**PASSAGE SHOWN:**
□ □ □ □ □ □ □
Thursday, October 3, 2013

3.35. Stranded

When Murlocs Attack,
Elwynn Forest

Grinding My Gears

Vacation. Hundreds and hundreds of miles away from the city. Standing on the edge of a lake. Casting a rod into the water and hearing the ploop as the hook hits the surface. I wait a moment, and then slowly reel it in. There's no rush. No schedule to keep or appointments to make. In the distance, a loon warbles. I glance up, and give a nod to the old man for taking me out here. Dad's not in sight. I glance around. Maybe he's gone back to the truck for more bait? The sounds of the loon grow louder, they distort. Still no sign of the old man. Where is he? God, what is with those loons? It sounds like they are being murdered, choked to death, drowned. My kids call out for help, call out my name. I hear gurgling and choking sounds and drop my rod, trying to cover my ears. The noise deafens me. Panic sets in. I'm not hearing loons.

The murlocs are upon me.


"Dad...DAD! Your phone?"

I woke up in a waiting room. The lack of sleep finally did me in. Either that, or I succumbed due to boredom of relentless hours without updates from Honda. I felt the vibration of my phone in my right pants pocket, the familiar sound effect of a murloc causing a relentless, never-ending attack to seep into my subconscious. Invading my dreams. I answered.


"Mr. Holmes? Hi, Honda Service Care, here. How you holding up?"

"Not well. Here's to hoping you have news that may change my mood."

"Well, we have some good news and bad news for you."

I sat up and glanced through the window of the waiting room, leading across the lobby and out into the bay where my Civic's guts lay strewn about the greasy concrete.

"I doubt the news could get much worse, but try me."

"After going over your case file with headquarters, we've decided that an inspection isn't necessary. We're going to go ahead and approve the full transmission replacement, and this is covered under your current warranty. There'll be no cost to you."

Thank. God. The last thing I needed on my plate was to pay for a brand new transmission. I stuck my finger over my left ear as I tried to hear the faint voice on the other end.

"Ok, that's definitely good news. Thank you for that. So, what's the bad news?"

"We don’t have a transmission near Williston, so it's going to have to be flown in. That'll probably be at least another three days, but I can't guarantee its delivery."

I exhaled. Serenity Now.

Williston, North Dakota

Sorry Fixes Nothing

"So, I've basically just been hanging out here for a week for no reason? I sure wish someone would've helped me understand just how far gone this transmission was four days ago."

"We're really very sorry that this happened to you, sir. I understand how inconvenient this must have been for you and your kids."

"Well, they missed their first day of school, so it was nothing terribly important." I'd mastered my Mother's ability to sarcastically lay on the guilt trip, a weapon I wielded like a machete when I needed to make a point.

"Again, we at Honda are truly sorry for this inconvenience."

I leaned forward in the waiting room chair with the smartphone still pressed against my head, and eyed the coffee pot with contempt. You had one job, shitty dealership coffee. Keep me awake. You failed.
□ □ □ □ □ □ □
**ASSIGNMENT:**
From the story about the Civic's transmission, list every sentence that ends with a question mark in the paragraph beginning "Vacation. Hundreds and hundreds of miles away from the city."
□ □ □ □ □ □ □
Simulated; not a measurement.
{"formula": "AgIn5Se8", "space_group": "P-42m", "property": "point defect", "of": {"defect": "Ag on In's site", "site": ["In", "1b", 0.5, 0.5, 0.5]}, "method": {"name": "r²SCAN+rVV10 supercell at one k-point, searched from several starting structures in PBEsol, corrected for its size, and set against HSE06's band edges", "program": "VASP 6.6.1, with our DFT code for the band edges and the permittivity, and pydefect 0.10.1 for the correction"}, "notes": ["Charges from 0 to −4 were calculated, in a supercell of 56 atoms whose images lie 11.6 Å apart. There, at one mean-value k-point, away from Γ, VASP relaxed 17 defect structures with PBEsol, and then, with r²SCAN+rVV10, the best at each charge that the defect held. A relaxation stops, often at its first step in the second functional, once it is predicted to gain under 4 meV more in the first or 8 meV in the second, and that gain is counted. One that runs out of steps may have up to 50 meV left. The size correction (after Kumagai and Oba) uses a static permittivity of 10.4 to 11.5 by axis. Of two sites it is on the one that is lowest at a charge of −2, by 0.70 eV in PBEsol. Its other charges were started only there, and on another site its levels may differ.", "Where Ag has a partly filled d or f shell, its levels are less sure, since r²SCAN misplaces such a shell.", "Only the nearest neighbours are listed, so longer bonds may be left out.", "The remaining notes are on the crystal's structure and ground state.", "A real form can lie above another if it is made at high pressure or temperature. DFT can also misrank two forms, as r²SCAN puts rutile above anatase, and hcp Co above bcc.", "r²SCAN+rVV10 puts Cu's and Ag's filled d levels too high, so such a compound's gap is typically 0.6 to 1.1 eV too narrow, and can close."], "caution": "Some of these results are doubtful; see the notes after them.", "structure": {"cell": {"a": 5.799, "c": 11.761}, "sites": [["Ag", "1a", 0, 0, 0], ["In", "1b", 0.5, 0.5, 0.5], ["In", "4m", 0, 0.5, 0.2453], ["Se", "4n", 0.225, 0.225, 0.3883], ["Se", "4n", 0.2754, 0.2754, 0.8836]], "relaxed_in": "r²SCAN+rVV10", "starting_structure": "a measured one from the Crystallography Open Database"}, "values": {"host_band_gap_eV": 1.18, "stable_charges": [-1, -2], "further_charges_may_be_stable": true, "transition_levels": [{"charges": "-1/-2", "above_valence_band_eV": null, "below_conduction_band_eV": null}], "formation_energy_with_fermi_level_at_valence_band_top_eV": {"-1": null, "-2": 1.9}, "formation_energy_with_fermi_level_in_mid_gap_eV": 0.71, "growth_for_these_energies": {"favours_the_defect": "most", "chemical_potentials_from_elements_at_0_K_eV": {"Ag": -0.34, "In": -1.69}, "in_equilibrium_with": ["elemental Se", "solid AgIn₃Se₅ (structure by analogy)", "solid In₂Se₃ (structure by analogy)"]}, "opposite_growth": {"chemical_potentials_from_elements_at_0_K_eV": {"Ag": 0.0, "In": -0.66}, "in_equilibrium_with": ["elemental Ag", "solid AgIn₃Se₅ (structure by analogy)", "solid In₂Se₃ (structure by analogy)"], "adds_to_formation_energy_eV": 0.68}}, "ground_state": {"method": "r²SCAN+rVV10", "program": "our DFT code", "energy_above_hull_meV_per_atom": 6, "magnetic_order": "none"}, "notes_on_the_results": {"notes": ["Aligned by the mean electrostatic potential, HSE06's valence-band top lies 0.36 eV below r²SCAN+rVV10's, and its conduction-band bottom 0.19 eV above r²SCAN+rVV10's, whose gap is 0.63 eV with the supercell's settings. Unless it is said below, a deep level stays put while those edges move, so its depth changes by that edge's shift.", "The level (−1/−2) isn't settled: at a charge of −1, no state was found that holds its hole, but with a calculated band mass of 1.6 free-electron masses that would be bound too tightly for a hydrogen-like model. It isn't known whether the defect can turn positive.", "At a charge of −2, it has 4 Se at 2.63 to 2.66 Å, where In had 4 Se at 2.61 Å.", "These energies put the crystal 2 meV per atom above its competing phases of other formulas, which is within the functional's error, so it is taken as level with them, which narrows the chemical potentials' range or fixes them.", "These further numbers aren't settled. With a calculated band mass of 1.6 free-electron masses, a hydrogen-like model would bind the hole at a charge of −1 by roughly 0.7 eV, though it doesn't hold for so tight an orbit.", "Whether a charge more positive than −1 is stable isn't known, since that turns on an energy that this method can't give.", "These numbers aren't settled, and are only for information. With the Fermi level at the valence-band top, the formation energy came out at 1.47 eV or less at a charge of 0 and 1.65 eV or less at −1. A bound isn't a run's energy, but that of the next charge with a weakly bound carrier added.", "With the Fermi level at the valence-band top, the formation energy is 7.05 eV at a charge of −4. By these runs that charge is never stable, and in a larger cell the defect may not keep it.", "With the Fermi level less than 0.23 eV below the conduction-band bottom its energy is below zero, so it would form until it had pushed the Fermi level back.", "The remaining notes are on the crystal's structure and ground state.", "The crystal lies 6 meV per atom above another structure of this formula, one built by analogy with a form of AgIn₅S₈, in space group F-43m."], "on_the_method": {"known_error": "This sort of defect wasn't checked systematically, but donors' levels deeper than 0.1 eV were 0.4 eV from measured ones on average, and anion vacancies' 0.6 eV; formation energies were 0.5 eV off for Schottky and Frenkel pairs, nearly all in halides, and a like calculation of neutral oxygen vacancies was 0.8 eV off."}}, "run_times": {"this_property": ["Our DFT code, r²SCAN single point, 2 runs (14 atoms): 17 s (32 k-points) and 29 s (100 k-points) on 4 vCPUs (AMD EPYC).", "Our DFT code, r²SCAN single point with band energies (14 atoms, 64 k-points, bands at 59 k-points): 21 s on 16 vCPUs (AMD EPYC).", "Our DFT code, r²SCAN single point with band energies (14 atoms, 64 k-points, bands at 14 k-points): 31 s on 4 vCPUs (AMD EPYC).", "Our DFT code, HSE06 single point with band energies (14 atoms, 75 k-points, bands at 2 k-points): 4.1 min on 16 vCPUs (AMD EPYC).", "Our DFT code, r²SCAN single point with band energies (14 atoms, 75 k-points, bands at 4 k-points): 15 s on 4 vCPUs (AMD EPYC).", "Our DFT code, r²SCAN DFPT Γ-point phonons, permittivity and Born charges with their ground state (14 atoms, 100 k-points, 405-point k-mesh for the density and further k-points of its own for the field's response): 4.1 min on 16 vCPUs (AMD EPYC).", "pydefect, finite-size charge corrections, 16 runs: 2 to 5 s each on 4 vCPUs (AMD EPYC), summing to 46 s.", "Its runs, timed or not, include those on the perfect crystal, and any on an element, but not those behind its hull of competing phases."]}}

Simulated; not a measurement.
{"formula": "SrMnO3", "space_group": "Pm-3m", "property": "refractive index and optical absorption", "method": {"name": "r²SCAN+U by independent particles, moved to HSE06's gap, without excitons, local fields, phonons or spin–orbit coupling", "program": "dft", "known_error": "We have no test on magnets, and in our tests on 54 other crystals with direct gaps over 1.2 eV, it missed the refractive index measured below the gap by 3% on average."}, "notes": ["The onsets share the error of HSE06's gap. In our tests on 44 magnetic insulators of 3d metals, HSE06 missed the measured gap, mostly an edge of absorption, by 0.7 eV on average, and was usually too wide.", "The remaining notes are on the crystal's structure and ground state.", "In our tests on oxides, the gap in r²SCAN with a U missed measured ones by 0.5 eV on average, and was about as often too wide as too narrow.", "r²SCAN+U can choose the wrong magnetic order, or give one to a crystal that really has none."], "caution": "Some of these results are doubtful; see the notes after them.", "structure": {"cell": {"a": 3.798}, "sites": [["Sr", "1a", 0, 0, 0], ["Mn", "1b", 0.5, 0.5, 0.5], ["O", "3c", 0, 0.5, 0.5]], "relaxed_in": "r²SCAN+U (U = 1.7 eV on Mn)", "starting_structure": "a calculated one from the Open Quantum Materials Database"}, "values": {"refractive_index_at_long_wavelengths": 2.63, "electronic_permittivity": 6.93, "refractive_index_at_589_nm": 3.13, "abbe_number": null, "onset_of_direct_absorption_at_1_per_μm_eV": 2.36, "onset_above_band_gap_eV": 0.45, "onset_of_direct_absorption_at_10_per_μm_eV": 2.41, "direct_absorption_at_589_nm_per_μm": 0.049, "efficiency_of_an_ideal_solar_cell_0.5_μm_thick_by_direct_absorption_percent": 12.7}, "measured": ["Measured: electronic permittivity 7.6 (cubic perovskite, ceramic, 300 K, infrared reflectivity above the phonon frequencies)."], "ground_state": {"method": "r²SCAN+U", "program": "dft", "energy_above_hull_meV_per_atom": 40, "magnetic_order": "antiferromagnetic"}, "notes_on_the_results": {"notes": ["Every transition is moved up by 1.08 eV, which makes the least direct gap 1.91 eV, as in HSE06. That is also its band gap.", "The transition across r²SCAN+U's least direct gap is forbidden or nearly so: its Kane energy 2|p|²/m is under 0.01 eV. The first transition at that point whose mean Kane energy is 1 eV or more lies 0.50 eV higher.", "Direct absorption that is under 1 per μm, but can still matter in a thick piece, begins at the least direct gap of 1.91 eV.", "Up to 9 eV, the mean ε₂, smoothed by 0.1 eV, has peaks of 8.6 at 3.1 eV and 11 at 5.2 eV.", "Light of 589 nm lies above the direct gap, so the index there is the real part of a complex one, which we haven't tested and which can change fast with the wavelength. The index rises by 0.4046 from 656 to 486 nm, for an Abbe number of 5.3, which doesn't count, since the crystal absorbs at or near those wavelengths.", "Sunlight (AM1.5G) offers 16.8 mA/cm² above the band gap of 1.91 eV, of which a film 500 nm thick on a mirror, with no reflection at its front, absorbs 8.7. With only the radiative loss of a perfect absorber with that gap, a film's efficiency would be 12.7%. That is as uncertain as the absorption near the edge.", "The shift exceeds the gap that it corrects, so the strength of the absorption near the edge is uncertain. Where that absorption is strong, the index is uncertain too, even at long wavelengths. In a magnet one shift for all transitions is crude, and those within an ion's own shell, which colour many such crystals, are missing.", "The remaining notes are on the crystal's structure and ground state.", "The crystal's relaxation began in space group R-3c with 10 atoms in the primitive cell, and ended within 0.03 Å of the higher symmetry of space group Pm-3m.", "The crystal lies 40 meV per atom above another structure of this formula, one from the Materials Project in space group C222_1."]}, "run_times": {"this_property": ["HSE06 single point (10 atoms, 4×4×4 k-mesh, spin-polarised): 19 s on 16 vCPUs (Intel Xeon).", "r²SCAN+U single point with independent-particle optics (10 atoms, 7×7×7 k-mesh, 90 bands, k·p interpolation between the k-points, spin-polarised): 3.0 min on 4 vCPUs (Intel Xeon).", "r²SCAN+U single point with independent-particle optics (10 atoms, 7×7×7 k-mesh, 1 k-point for the optics, 33 empty bands, spin-polarised): 82 s on 4 vCPUs (Intel Xeon).", "Together these used 22 vCPU-minutes."]}}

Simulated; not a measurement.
{"formula": "Y7Rh3", "space_group": "P6_3mc", "property": "dilute substitutional solute", "of": {"solute": "Cu"}, "method": {"name": "r²SCAN supercell, relaxed in a fixed cell and corrected for its strain", "program": "dft", "known_error": "In pure non-magnetic metals, plain r²SCAN missed 22 measured heats of solution by 0.13 eV on average and up to 0.5, 32 changes of volume by 0.6 Å³ and up to 3.8, with transition metals' the worst, and 18 bindings with a vacancy by 0.07 eV and up to 0.2, and all three heats at saturation were 0.3 to 0.7 eV too high; no compound was checked; no magnet was checked in this functional."}, "notes": ["One atom of Cu took the place of one of Rh or Y in a ferromagnetic supercell of 60 atoms that repeats every 9.8 Å, and the atoms were relaxed in the fixed cell. Each of four unlike sites was calculated.", "An element's sites are numbered in the order in which the structure lists them.", "The remaining notes are on the crystal's structure and ground state.", "A real form can lie above another if it is made at high pressure or temperature. DFT can also misrank two forms, as r²SCAN puts rutile above anatase, and hcp Co above bcc."], "caution": "The crystal's structure or ground state is in some doubt; see the notes after the results.", "structure": {"cell": {"a": 9.823, "c": 6.229}, "sites": [["Y", "2b", "1/3", "2/3", 0], ["Y", "6c", 0.1246, 0.8754, 0.2037], ["Y", "6c", 0.4582, 0.5418, 0.5208], ["Rh", "6c", 0.1892, 0.8108, 0.7798]], "relaxed_in": "r²SCAN", "starting_structure": "a calculated one from the Materials Project"}, "values": {"replaces": "Rh", "heat_of_solution_from_its_element_eV": -0.07, "chemical_potential_of_the_replaced_atom_for_that_heat_from_its_element_eV": -1.79, "heat_of_solution_at_saturation_eV": 0.31, "change_of_volume_Å3_per_solute_atom": 1.7}, "ground_state": {"method": "r²SCAN", "program": "dft", "energy_above_hull_meV_per_atom": 6, "magnetic_order": "ferromagnetic"}, "notes_on_the_results": {"notes": ["Its heat of solution on Rh is −0.07 eV, counted from fcc Cu (space group Fm-3m), so dissolving it gives off heat. That is for the growth of the host that favours the solute most, with a chemical potential, counted from the element at 0 K, of −1.79 eV for Rh, in equilibrium with solid Y₅Rh₂ (structure by analogy) and solid Y₅Rh₃ (structure by analogy). The heat would be 0.78 eV on Y3, 1.05 eV on Y1 and 1.68 eV on Y2, in the growth that favours each. At saturation the heat on Rh is 0.31 eV, with chemical potentials, counted from the elements at 0 K, of −0.38 eV for Cu and −1.79 eV for Rh, in equilibrium with solid Y₅Rh₂ (structure by analogy), solid Y₅Rh₃ (structure by analogy) and solid YCu from the Materials Project. That heat depends on how stable solid Y₅Rh₂ and solid Y₅Rh₃ really are, for which only a predicted structure was used. The higher the heat at saturation, the less dissolves.", "With the Cu on Rh, relaxing moves the nearest atoms: 6 Y by 0.04 Å outwards on average. The Cu ends 0.02 Å off the site, and as nearest neighbours has 6 Y at 2.85 to 2.92 Å. By the cell's stress and the host's bulk modulus, each atom of Cu would swell the crystal by 1.7 Å³, or 6% of a mean atom's volume. The Cu has next to no moment. It changes the crystal's net moment by +1.08 μB.", "On Y3 the Cu would change the volume by −17.8 Å³, ends 0.70 Å off the site, and has 2 Rh at 2.63 Å and 2 Y at 3.12 Å. On Y1 it would change the volume by −26.1 Å³, ends 0.96 Å off the site, and has 3 Rh at 2.70 Å and 3 Y at 3.07 Å. On Y2 it would change the volume by −16.9 Å³, ends 0.53 Å off the site, and has 3 Rh at 2.61 to 2.80 Å.", "No site between the atoms was calculated. Each cell was relaxed again after the Cu had been pushed 0.3 Å off its place, so that no symmetry could hold it. That gained no more than 0.02 eV. A lower form may still have been missed. Zero-point motion and the entropy of vibrations are left out.", "The remaining notes are on the crystal's structure and ground state.", "The crystal lies 6 meV per atom above another structure of this formula, one built by analogy with a form of Pr₇Ru₃, in space group Pnma.", "DFT often gives a metal weak moments that the real one lacks, so this one's may not be real."]}, "run_times": {"this_property": ["Choice of a supercell: 3 s on 16 vCPUs (AMD EPYC).", "r²SCAN single point, 15 runs (spin-polarised): from 92 s (20 atoms, 324 k-points) to 16 min (60 atoms, 108 k-points) on 16 vCPUs (AMD EPYC), summing to 87 min.", "r²SCAN relaxation in a fixed cell, 12 runs (60 atoms, 18 k-points, spin-polarised): from 3.9 min (5 steps) to 9.8 min (7 steps) on 16 vCPUs (AMD EPYC), summing to 75 min.", "Together these used 43 vCPU-hours.", "Its runs, timed or not, include those on the perfect crystal, but not any shared ones behind its elements' energies and its competing phases."]}}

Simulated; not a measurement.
{"formula": "Sc4RhIr2Ga", "space_group": "R-3m", "property": "relaxed structure and formation energy", "method": {"name": "r²SCAN", "program": "dft", "known_error": "On alloys and other crystals with few anions or none in our tests, it missed measured formation enthalpies by 0.05 eV per atom and volumes by 1.5% on average. Its competing phases and elements may have used any of our builds. Put on one zero, their energies agreed within 0.13 meV per atom in nine of ten, but about one magnetic run in fifty ended in another state."}, "notes": ["A learned potential took the relaxation's first steps, and DFT finished it. No distortion of lower symmetry was looked for, except any that an order of spins or orbitals brings, so the crystal may be unstable against one.", "The values with spin–orbit coupling rest on a further run, with no atom moved. All the others leave it out.", "The hull is built from a list of measured and predicted phases of these elements, in the same method. Most of those were relaxed by a learned potential and then loosely by DFT, which in a few left the potential's cell as it was.", "In our tests the cohesive energies of 22 transition metals missed by 0.4 eV per atom on average, and a compound carries its elements' errors in proportion.", "The states at the Fermi level are averaged over about 0.1 eV.", "A label such as Sc1 counts that element's sites, in the structure's order.", "The formation energy is relative to hcp Sc (ferromagnetic in r²SCAN, unlike the real metal; the moments lower that metal by about 40 meV per Sc atom), fcc Rh, fcc Ir and α-Ga.", "Our list of phases has no other structure of this formula, so none was compared."], "structure": {"cell": {"a": 4.58, "c": 22.539}, "sites": [["Sc", "6c", 0, 0, 0.1225], ["Sc", "6c", 0, 0, 0.373], ["Rh", "3a", 0, 0, 0], ["Ir", "6c", 0, 0, 0.2493], ["Ga", "3b", 0, 0, 0.5]], "relaxed_in": "r²SCAN", "before_relaxation": {"source": "a calculated one from the Alexandria database", "space_group": "R-3m", "cell": {"a": 4.603, "c": 22.699}, "sites": [["Sc", "6c", 0, 0, 0.1224], ["Sc", "6c", 0, 0, 0.373], ["Rh", "3a", 0, 0, 0], ["Ir", "6c", 0, 0, 0.2492], ["Ga", "3b", 0, 0, 0.5]]}}, "values": {"formation_energy_eV_per_atom": -0.986, "energy_above_hull_meV_per_atom": 21, "cohesive_energy_eV_per_atom": 5.82, "band_gap_eV": 0.0, "states_at_fermi_level_per_eV_per_atom": 0.37, "unenhanced_sommerfeld_coefficient_mJ_per_K2_per_mol_of_atoms": 0.88, "density_g_per_cm3": 8.96, "volume_Å3_per_atom": 17.06, "magnetic_order": "none", "formation_energy_with_spin_orbit_eV_per_atom": -0.978, "band_gap_with_spin_orbit_eV": 0.0, "states_at_fermi_level_with_spin_orbit_per_eV_per_atom": 0.37, "dimensions_of_bonding": 3, "is_polar": false, "nearest_neighbours_Å": {"Sc–Rh": 2.76, "Sc–Ir": 2.78, "Sc–Ga": 2.83}, "neighbours": {"Sc1": "1 Rh at 2.76 Å, 4 Ir (3 at 2.78 and 1 at 2.86 Å), 3 Ga at 2.83 Å and 6 Sc (3 at 3.24 and 3 at 3.31 Å)", "Sc2": "4 Ir (1 at 2.79 and 3 at 2.83 Å), 3 Rh at 2.79 Å, 1 Ga at 2.86 Å and 6 Sc (3 at 3.19 and 3 at 3.24 Å)", "Rh": "8 Sc (2 at 2.76 and 6 at 2.79 Å) and 6 Ir at 3.25 Å", "Ir": "8 Sc at 2.78 to 2.86 Å, 3 Ga at 3.23 Å and 3 Rh at 3.25 Å", "Ga": "8 Sc (6 at 2.83 and 2 at 2.86 Å) and 6 Ir at 3.23 Å"}, "lowest_mixture_of_other_formulas": [{"formula": "Sc2RhIr", "space_group": "Fm-3m", "share_of_atoms": 0.5, "formation_energy_eV_per_atom": -1.112, "structure_is_from": "the Materials Project"}, {"formula": "ScGa", "space_group": "Cmcm", "share_of_atoms": 0.25, "formation_energy_eV_per_atom": -0.683, "structure_is_from": "the Materials Project"}, {"formula": "ScIr", "space_group": "Pm-3m", "share_of_atoms": 0.25, "formation_energy_eV_per_atom": -1.122, "structure_is_from": "the Materials Project"}], "energy_above_that_mixture_meV_per_atom": 21}, "notes_on_the_results": {"notes": ["No lower state came from starting with parallel or opposed spins."]}, "run_times": {"relaxation_and_ground_state": ["The learned potential PET-MAD, first guess at the structure, which DFT may not use (8 atoms): 11 s on 4 vCPUs (AMD EPYC).", "r²SCAN single point, 7 runs: from 8 s (8 atoms, 256 k-points, light settings) to 29 s (16 atoms, 128 k-points, spin-polarised, light settings) on 4 vCPUs (AMD EPYC), summing to 1.8 min.", "r²SCAN single point, 2 runs (16 atoms, 128 k-points, spin-polarised, light settings): 13 to 14 s each on 16 vCPUs (AMD EPYC).", "r²SCAN relaxation (8 atoms, 256 k-points, 4 steps): 13 s on 4 vCPUs (AMD EPYC).", "r²SCAN single point with band energies (8 atoms, 392 k-points, bands at 154 k-points): 23 s on 4 vCPUs (AMD EPYC).", "r²SCAN single point with density of states (8 atoms, 196 k-points, 1,568-point k-mesh for the density of states): 13 s on 4 vCPUs (AMD EPYC).", "r²SCAN+SOC single point with density of states (8 atoms, 196 k-points, 1,568-point k-mesh for the density of states): 19 s on 16 vCPUs (AMD EPYC).", "Together these used 23 vCPU-minutes."]}}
□ □ □ □ □ □ □
**WRITTEN RESPONSE:**
- Maybe he's gone back to the truck for more bait?
- Where is he?
- God, what is with those loons?